TASK PROMPT: Transcribe the listing word for word.
[DATASET EXTRACT Boundary: Start]
18. polar orthorhombic (Pca21) HfO2 with Sr on 3.12% of the cation sites and compensating vacancies on 1.56% of the O sites, (001) film at -3% biaxial strain, one quasi-random Hf31SrO63 cell: LDA (remark: not checked against measurements) mean static permittivity (at fixed strain) 19.6, static permittivity normal to the film (at fixed strain) 21.2, mean optical permittivity 5.14, static permittivity along the long axis a (at fixed strain) 17.4, static permittivity along b (at fixed strain) 20.3, static permittivity along the polar axis c (at fixed strain) 21.2
19. superlattice of alternating rutile TiO2 and GeO2 layers in the (100) orientation, 3 and 1 cation planes in turn, stress-free, space group P2/m, the ideal rutile cell's axes, single domain at 0 K and fixed strain: LDA (remark: the same calculation in r2SCAN+rVV10 missed its lab check; undoped rutile TiO2 comes out much too soft) mean static permittivity 94.9, static permittivity normal to the layers 46.9, static permittivity along a 47.0, static permittivity along b 57.7, static permittivity along c 180
20. vacancy-compensated Al-doped ZrO2 (monoclinic, P21/c) with 6.25% Al on cation sites and 1.56% vacancies on O sites, clamped to the polar phase's (001) plane at +3% biaxial strain, in its own lowest orientation, one quasi-random Zr30Al2O63 cell: r2SCAN+rVV10 (remark: not checked against measurements) mean static permittivity (at fixed strain) 19.4, static permittivity normal to the film (at fixed strain, with its long axis in the film's plane and its twofold axis in the film's 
In2PAs [P3m1, trigonal] (uniaxial strain ε = -1% along [0001]) was studied in PET-OMat-S (machine-learned potential) (remark: without LO-TO splitting), where its highest phonon wavenumber at q = 0 (without LO–TO splitting) equals 290 cm^-1. Within DFT-PBE, NaMgAs [P4/nmm] (+1.5% uniaxial strain along [001]) (remark: without LO-TO splitting) is found to have a highest phonon wavenumber at q = 0 (without LO–TO splitting) of 303 cm^-1. MgHgO2 [P3m1, trigonal] was studied in MACE-MPA-0 (machine-learned potential) (remark: without LO-TO splitting), where its highest phonon wavenumber at q = 0 (without LO–TO splitting) equals 536 cm^-1. rhombohedral aluminum carbide was studied in PET-MAD-S 1.6+D3(BJ) (machine-learned potential) (remark: without LO-TO splitting), where its highest phonon wavenumber at q = 0 (without LO–TO splitting) equals 884 cm^-1. Experimentally, it has a highest zone-centre phonon of 864 cm⁻¹ (the highest of six Raman-active modes, at room temperature, by Raman spectroscopy, on a powder). PtSb [P6_3/mmc, hexagonal] (in the PtBi lattice) was studied in MACE-MPA-0 (machine-learned potential) (remark: without LO-TO splitting), where its highest phonon wavenumber at q = 0 (without LO–TO splitting) equals 142 cm^-1. Within DFT-PBEsol, KGaHg2 [F-43m, cubic] (remark: without LO-TO splitting) is found to have a highest phonon wavenumber at q = 0 (without LO–TO splitting) of 163 cm^-1. rock-salt lanthanum arsenide (-1.2% isotropic strain within the (001) plane) was studied in CHGNet 0.3.0 (machine-learned potential) (remark: without LO-TO splitting), where its highest phonon wavenumber at q = 0 (without LO–TO splitting) equals 87 cm^-1. Within DFT-PBEsol, Al3InSb2As2 [Pmm2] (remark: without LO-TO splitting) is found to have a highest phonon wavenumber at q = 0 (without LO–TO splitting) of 346 cm^-1. germanium [P6_3/mmc, hexagonal] was studied in PET-OMat-S (machine-learned potential) (remark: without LO-TO splitting), where its highest phonon wavenumber at q = 0 (without LO–TO splitting) equals 103 cm^-1. In experiments on Ge (diamond, Fd-3m), the highest zone-centre phonon is 300.7 cm⁻¹ (single crystal, 298 K, Raman scattering). Heusler LiAg2In was studied in WC (remark: without LO-TO splitting), where its highest phonon wavenumber at q = 0 (without LO–TO splitting) equals 310 cm^-1. IrSbTe [Pca21] was studied in DFT-PBEsol (remark: without LO-TO splitting), where its highest phonon wavenumber at q = 0 (without LO–TO splitting) equals 209 cm^-1. ZrSiO4 [P21/c] was studied in DFT-PBEsol (remark: without LO-TO splitting), where its highest phonon wavenumber at q = 0 (without LO–TO splitting) equals 832 cm^-1. In experiments on ZrSiO4 (zircon, tetragonal, I41/amd), the highest zone-centre phonon is 1008 cm⁻¹ (Raman spectroscopy). strontium hafnate [Imma, orthorhombic] was studied in DFT-PBEsol (remark: without LO-TO splitting), where its highest phonon wavenumber at q = 0 (without LO–TO splitting) equals 820 cm^-1. Within Tersoff (force field), Si3C [P-4m2] (+3.6% biaxial strain in the (001) plane) (remark: without LO-TO splitting) is found to have a highest phonon wavenumber at q = 0 (without LO–TO splitting) of 815 cm^-1. Within PET-MAD-S 1.6+D3(BJ) (machine-learned potential), In4GaN5 [R3m, rhombohedral] (remark: without LO-TO splitting) is found to have a highest phonon wavenumber at q = 0 (without LO–TO splitting) of 675 cm^-1. Within Stillinger-Weber (force field), Hg2SSe [P6_3mc, hexagonal] (remark: without LO-TO splitting) is found to have a highest phonon wavenumber at q = 0 (without LO–TO splitting) of 338 cm^-1. AgBeAs [P6_3/mmc, hexagonal] was studied in DFT-PBEsol (remark: doubtful; without LO-TO splitting), where its highest phonon wavenumber at q = 0 (without LO–TO splitting) equals 685 cm^-1. Within MACE-MPA-0 (machine-learned potential), CdMg3O4 [P3m1] (remark: without LO-TO splitting) is found to have a highest phonon wavenumber at q = 0 (without LO–TO splitting) of 579 cm^-1. Within DFT-PBEsol, titanium nitride (+1.5% [111] uniaxial strain, lateral dimensions fixed) (remark: without LO-TO splitting) is found to have a highest phonon wavenumber at q = 0 (without LO–TO splitting) of 521 cm^-1. β-MgCl2 [P-3m1] (+1.5% biaxial strain in the (0001) plane, other dimensions held) was studied in r2SCAN+D3(BJ) (remark: without LO-TO splitting), where its highest phonon wavenumber at q = 0 (without LO–TO splitting) equals 339 cm^-1. Ag2PtSn [F-43m] was studied in MACE-MPA-0 (machine-learned potential) (remark: without LO-TO splitting), where its highest phonon wavenumber at q = 0 (without LO–TO splitting) equals 134 cm^-1. Within SevenNet-l3i5 (machine-learned potential), Rb2BiPb3 [R-3m, rhombohedral] (remark: without LO-TO splitting) is found to have a highest phonon wavenumber at q = 0 (without LO–TO splitting) of 64 cm^-1. RbKAl2F8 [Cmmm] was studied in rVV10 (remark: without LO-TO splitting), where its highest phonon wavenumber at q = 0 (without LO–TO splitting) equals 637 cm^-1. Within DFT-PBEsol, α-magnesium antimonide (remark: without LO-TO splitting) is found to have a highest phonon wavenumber at q = 0 (without LO–TO splitting) of 247 cm^-1.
[DATASET EXTRACT Boundary: End]
RESULT FOR THIS EXERCISE:
18. polar orthorhombic (Pca21) HfO2 with Sr on 3.12% of the cation sites and compensating vacancies on 1.56% of the O sites, (001) film at -3% biaxial strain, one quasi-random Hf31SrO63 cell: LDA (remark: not checked against measurements) mean static permittivity (at fixed strain) 19.6, static permittivity normal to the film (at fixed strain) 21.2, mean optical permittivity 5.14, static permittivity along the long axis a (at fixed strain) 17.4, static permittivity along b (at fixed strain) 20.3, static permittivity along the polar axis c (at fixed strain) 21.2
19. superlattice of alternating rutile TiO2 and GeO2 layers in the (100) orientation, 3 and 1 cation planes in turn, stress-free, space group P2/m, the ideal rutile cell's axes, single domain at 0 K and fixed strain: LDA (remark: the same calculation in r2SCAN+rVV10 missed its lab check; undoped rutile TiO2 comes out much too soft) mean static permittivity 94.9, static permittivity normal to the layers 46.9, static permittivity along a 47.0, static permittivity along b 57.7, static permittivity along c 180
20. vacancy-compensated Al-doped ZrO2 (monoclinic, P21/c) with 6.25% Al on cation sites and 1.56% vacancies on O sites, clamped to the polar phase's (001) plane at +3% biaxial strain, in its own lowest orientation, one quasi-random Zr30Al2O63 cell: r2SCAN+rVV10 (remark: not checked against measurements) mean static permittivity (at fixed strain) 19.4, static permittivity normal to the film (at fixed strain, with its long axis in the film's plane and its twofold axis in the film's 
In2PAs [P3m1, trigonal] (uniaxial strain ε = -1% along [0001]) was studied in PET-OMat-S (machine-learned potential) (remark: without LO-TO splitting), where its highest phonon wavenumber at q = 0 (without LO–TO splitting) equals 290 cm^-1. Within DFT-PBE, NaMgAs [P4/nmm] (+1.5% uniaxial strain along [001]) (remark: without LO-TO splitting) is found to have a highest phonon wavenumber at q = 0 (without LO–TO splitting) of 303 cm^-1. MgHgO2 [P3m1, trigonal] was studied in MACE-MPA-0 (machine-learned potential) (remark: without LO-TO splitting), where its highest phonon wavenumber at q = 0 (without LO–TO splitting) equals 536 cm^-1. rhombohedral aluminum carbide was studied in PET-MAD-S 1.6+D3(BJ) (machine-learned potential) (remark: without LO-TO splitting), where its highest phonon wavenumber at q = 0 (without LO–TO splitting) equals 884 cm^-1. Experimentally, it has a highest zone-centre phonon of 864 cm⁻¹ (the highest of six Raman-active modes, at room temperature, by Raman spectroscopy, on a powder). PtSb [P6_3/mmc, hexagonal] (in the PtBi lattice) was studied in MACE-MPA-0 (machine-learned potential) (remark: without LO-TO splitting), where its highest phonon wavenumber at q = 0 (without LO–TO splitting) equals 142 cm^-1. Within DFT-PBEsol, KGaHg2 [F-43m, cubic] (remark: without LO-TO splitting) is found to have a highest phonon wavenumber at q = 0 (without LO–TO splitting) of 163 cm^-1. rock-salt lanthanum arsenide (-1.2% isotropic strain within the (001) plane) was studied in CHGNet 0.3.0 (machine-learned potential) (remark: without LO-TO splitting), where its highest phonon wavenumber at q = 0 (without LO–TO splitting) equals 87 cm^-1. Within DFT-PBEsol, Al3InSb2As2 [Pmm2] (remark: without LO-TO splitting) is found to have a highest phonon wavenumber at q = 0 (without LO–TO splitting) of 346 cm^-1. germanium [P6_3/mmc, hexagonal] was studied in PET-OMat-S (machine-learned potential) (remark: without LO-TO splitting), where its highest phonon wavenumber at q = 0 (without LO–TO splitting) equals 103 cm^-1. In experiments on Ge (diamond, Fd-3m), the highest zone-centre phonon is 300.7 cm⁻¹ (single crystal, 298 K, Raman scattering). Heusler LiAg2In was studied in WC (remark: without LO-TO splitting), where its highest phonon wavenumber at q = 0 (without LO–TO splitting) equals 310 cm^-1. IrSbTe [Pca21] was studied in DFT-PBEsol (remark: without LO-TO splitting), where its highest phonon wavenumber at q = 0 (without LO–TO splitting) equals 209 cm^-1. ZrSiO4 [P21/c] was studied in DFT-PBEsol (remark: without LO-TO splitting), where its highest phonon wavenumber at q = 0 (without LO–TO splitting) equals 832 cm^-1. In experiments on ZrSiO4 (zircon, tetragonal, I41/amd), the highest zone-centre phonon is 1008 cm⁻¹ (Raman spectroscopy). strontium hafnate [Imma, orthorhombic] was studied in DFT-PBEsol (remark: without LO-TO splitting), where its highest phonon wavenumber at q = 0 (without LO–TO splitting) equals 820 cm^-1. Within Tersoff (force field), Si3C [P-4m2] (+3.6% biaxial strain in the (001) plane) (remark: without LO-TO splitting) is found to have a highest phonon wavenumber at q = 0 (without LO–TO splitting) of 815 cm^-1. Within PET-MAD-S 1.6+D3(BJ) (machine-learned potential), In4GaN5 [R3m, rhombohedral] (remark: without LO-TO splitting) is found to have a highest phonon wavenumber at q = 0 (without LO–TO splitting) of 675 cm^-1. Within Stillinger-Weber (force field), Hg2SSe [P6_3mc, hexagonal] (remark: without LO-TO splitting) is found to have a highest phonon wavenumber at q = 0 (without LO–TO splitting) of 338 cm^-1. AgBeAs [P6_3/mmc, hexagonal] was studied in DFT-PBEsol (remark: doubtful; without LO-TO splitting), where its highest phonon wavenumber at q = 0 (without LO–TO splitting) equals 685 cm^-1. Within MACE-MPA-0 (machine-learned potential), CdMg3O4 [P3m1] (remark: without LO-TO splitting) is found to have a highest phonon wavenumber at q = 0 (without LO–TO splitting) of 579 cm^-1. Within DFT-PBEsol, titanium nitride (+1.5% [111] uniaxial strain, lateral dimensions fixed) (remark: without LO-TO splitting) is found to have a highest phonon wavenumber at q = 0 (without LO–TO splitting) of 521 cm^-1. β-MgCl2 [P-3m1] (+1.5% biaxial strain in the (0001) plane, other dimensions held) was studied in r2SCAN+D3(BJ) (remark: without LO-TO splitting), where its highest phonon wavenumber at q = 0 (without LO–TO splitting) equals 339 cm^-1. Ag2PtSn [F-43m] was studied in MACE-MPA-0 (machine-learned potential) (remark: without LO-TO splitting), where its highest phonon wavenumber at q = 0 (without LO–TO splitting) equals 134 cm^-1. Within SevenNet-l3i5 (machine-learned potential), Rb2BiPb3 [R-3m, rhombohedral] (remark: without LO-TO splitting) is found to have a highest phonon wavenumber at q = 0 (without LO–TO splitting) of 64 cm^-1. RbKAl2F8 [Cmmm] was studied in rVV10 (remark: without LO-TO splitting), where its highest phonon wavenumber at q = 0 (without LO–TO splitting) equals 637 cm^-1. Within DFT-PBEsol, α-magnesium antimonide (remark: without LO-TO splitting) is found to have a highest phonon wavenumber at q = 0 (without LO–TO splitting) of 247 cm^-1.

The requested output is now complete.